Your assignment =>
Find the string "atomic" in the records and copy each line where it occurs.

Source data =>

○ ○ ○ ○

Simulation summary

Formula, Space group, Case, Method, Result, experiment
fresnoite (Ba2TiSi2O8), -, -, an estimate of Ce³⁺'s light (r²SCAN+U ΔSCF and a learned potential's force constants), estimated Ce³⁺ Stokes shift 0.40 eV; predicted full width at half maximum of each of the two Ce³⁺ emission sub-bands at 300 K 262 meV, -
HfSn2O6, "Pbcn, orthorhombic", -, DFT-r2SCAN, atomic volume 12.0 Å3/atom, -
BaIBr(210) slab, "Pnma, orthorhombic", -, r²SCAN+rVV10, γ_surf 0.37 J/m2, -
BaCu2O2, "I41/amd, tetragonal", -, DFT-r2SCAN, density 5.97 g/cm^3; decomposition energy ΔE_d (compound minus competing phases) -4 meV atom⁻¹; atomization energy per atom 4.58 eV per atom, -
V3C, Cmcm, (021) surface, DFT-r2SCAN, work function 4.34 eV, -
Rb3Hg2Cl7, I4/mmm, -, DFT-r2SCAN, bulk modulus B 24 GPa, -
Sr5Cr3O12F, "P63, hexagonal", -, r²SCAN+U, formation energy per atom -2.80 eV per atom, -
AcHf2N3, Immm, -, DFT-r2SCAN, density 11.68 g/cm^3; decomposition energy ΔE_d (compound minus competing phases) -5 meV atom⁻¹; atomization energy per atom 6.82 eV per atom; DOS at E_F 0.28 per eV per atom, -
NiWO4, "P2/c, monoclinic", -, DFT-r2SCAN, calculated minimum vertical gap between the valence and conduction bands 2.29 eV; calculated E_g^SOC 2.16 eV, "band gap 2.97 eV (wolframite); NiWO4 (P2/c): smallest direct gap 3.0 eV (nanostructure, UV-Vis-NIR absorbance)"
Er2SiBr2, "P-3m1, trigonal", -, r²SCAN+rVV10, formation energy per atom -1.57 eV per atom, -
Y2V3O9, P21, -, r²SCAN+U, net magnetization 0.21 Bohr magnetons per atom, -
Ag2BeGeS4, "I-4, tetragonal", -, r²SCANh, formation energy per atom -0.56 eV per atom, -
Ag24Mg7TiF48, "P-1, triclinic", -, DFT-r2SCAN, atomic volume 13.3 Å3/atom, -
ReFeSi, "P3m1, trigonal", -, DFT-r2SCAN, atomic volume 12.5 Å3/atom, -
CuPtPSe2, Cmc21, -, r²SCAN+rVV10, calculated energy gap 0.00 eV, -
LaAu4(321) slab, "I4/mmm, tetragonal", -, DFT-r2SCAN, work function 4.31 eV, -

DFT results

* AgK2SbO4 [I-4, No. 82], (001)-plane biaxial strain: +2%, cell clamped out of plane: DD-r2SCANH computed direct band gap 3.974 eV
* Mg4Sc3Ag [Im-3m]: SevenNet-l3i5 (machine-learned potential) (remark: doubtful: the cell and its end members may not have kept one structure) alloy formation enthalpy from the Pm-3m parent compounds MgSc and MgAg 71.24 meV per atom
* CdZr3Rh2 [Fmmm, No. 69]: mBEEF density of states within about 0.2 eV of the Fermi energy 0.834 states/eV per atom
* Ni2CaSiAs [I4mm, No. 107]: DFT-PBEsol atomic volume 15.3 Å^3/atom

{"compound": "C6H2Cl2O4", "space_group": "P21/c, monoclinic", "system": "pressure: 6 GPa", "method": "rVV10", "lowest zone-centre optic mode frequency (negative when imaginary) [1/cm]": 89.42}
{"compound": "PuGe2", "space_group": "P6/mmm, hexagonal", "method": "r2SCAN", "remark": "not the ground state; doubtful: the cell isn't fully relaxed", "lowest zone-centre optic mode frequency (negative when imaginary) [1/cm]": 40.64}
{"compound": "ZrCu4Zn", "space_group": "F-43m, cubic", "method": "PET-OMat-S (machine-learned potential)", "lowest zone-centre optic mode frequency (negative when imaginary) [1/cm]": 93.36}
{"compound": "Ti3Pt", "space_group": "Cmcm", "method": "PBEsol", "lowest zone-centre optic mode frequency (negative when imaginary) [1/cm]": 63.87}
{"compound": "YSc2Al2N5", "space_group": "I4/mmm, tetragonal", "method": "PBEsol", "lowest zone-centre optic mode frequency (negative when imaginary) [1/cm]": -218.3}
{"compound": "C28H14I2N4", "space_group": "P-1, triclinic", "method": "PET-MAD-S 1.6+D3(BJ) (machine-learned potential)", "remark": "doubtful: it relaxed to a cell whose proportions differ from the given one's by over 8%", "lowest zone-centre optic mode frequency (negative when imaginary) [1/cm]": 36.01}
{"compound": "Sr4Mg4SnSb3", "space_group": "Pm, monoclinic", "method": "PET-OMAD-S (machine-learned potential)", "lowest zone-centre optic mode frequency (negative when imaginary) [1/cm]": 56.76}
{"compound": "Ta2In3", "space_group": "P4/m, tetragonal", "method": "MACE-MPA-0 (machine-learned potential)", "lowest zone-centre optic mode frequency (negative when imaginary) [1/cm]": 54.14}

○ ○ ○ ○

Task output =>
HfSn2O6, "Pbcn, orthorhombic", -, DFT-r2SCAN, atomic volume 12.0 Å3/atom, -
Ag24Mg7TiF48, "P-1, triclinic", -, DFT-r2SCAN, atomic volume 13.3 Å3/atom, -
ReFeSi, "P3m1, trigonal", -, DFT-r2SCAN, atomic volume 12.5 Å3/atom, -
* Ni2CaSiAs [I4mm, No. 107]: DFT-PBEsol atomic volume 15.3 Å^3/atom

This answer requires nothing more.